THE education of Federal Opposition leader and Western Sydney resident Mark Latham about the importance of Western Australia’s resource industry got off to a shaky start last week.

Heavyweights Woodside, BHP Billiton, Hammersly Iron and Chevron Texaco, as well as key industry representatives, Premier Geoff Gallop and Kimberley Minister Tom Stephens, all turned out to give Mr Latham a guided tour of the big resource projects in the Pilbara.

The catchcry, or rather, mantra, had been set from the start as parochial Western Australians tried to convince Mr Latham, on his first trip north of Perth, that the Pilbara was the economic heartbeat of the country.

But shortly after arriving in Karratha and following a short tour of Hamersly Iron’s port facilities, a focused Mr Latham, dressed in a plain white work shirt, thick polo pants and RM Williams boots, didn’t mince his words, telling journalists he would scrap Australian Workplace Agreements if elected.

Mr Latham cited that only 2 per cent of workers operated under AWAs and that they were a way of getting around the award system.

The resource sector leaders were, understandably, not overjoyed at this prospect, given much of the industry is reliant on the flexibility of the Federal agreements.

But they held their tongues, perhaps hoping not to end a relationship that was in its infancy.

Travelling close to Mr Latham was number one host, fellow party member and WA premier, Geoff Gallop.

Dr Gallop also proceeded with caution around the AWA area.

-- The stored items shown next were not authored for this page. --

Simulation summary

formula & symmetry & system & theory & defect formation enthalpy ΔHf [eV] \\
\hline
In8Se7S & P3m1 & neutral S-on-Se antisite (site 7 of 7), 48-atom cell, from the pure elements & r2SCAN+D3(BJ) & -0.18 \\
Ta4Nb3W & P4/mmm & V_Ta (q = 0) (14-fold site), 32-atom cell, chemical potentials of the pure elements & r²SCAN & 3.97 \\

compound	space group	theory	remark	energy of mixing from InGaP2 and InAlP2 in the P3m1 structure [meV/atom]
GaAlIn2P4	No. 8	RPBE	doubtful: it includes the strain energy of another functional's geometry	0.875
Ga3AlIn4P8	No. 156	RPBE	doubtful: it includes the strain energy of another functional's geometry	-0.426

His Government did away with individual State agreements last year, prompting many WA businesses to shift to Federal AWAs.

Rather, Dr Gallop stirred WA parochialism, asking Mr Latham to consider the State’s cry for a bigger share of royalties from the large resource projects here.

The premier also drew international security out of the bag as a possible threat to WA.

After a doorstop interview, the day moved ahead quickly, with Mr Latham being shuffled to and fro, from project to conference room, as the ‘big kids’ showed off their toys and dazzled with unfathomable facts on the size of the projects.

All the while Mr Latham went about his business, quietly observing and listening to details on a host of projects, among them Woodside’s North West Shelf Venture and BHP Billion’s Boodarie Iron plant.

It was not until Mr Latham arrived at the airport bar for a staged ‘meet and greet’ that he looked somewhat relaxed among the crowd, which was initially quite cautious.

Things changed when Mr Stephens declared the bar open on behalf of the Member for Werriwa.

Then the beer began to flow and Mr Latham, crowded with autograph and photo requests, looked more comfortable as his ‘man of the people’ image emerged.

Hopefully, he’ll remember how at home he felt in that North-West bar, if he ever has to make decisions about the region’s future.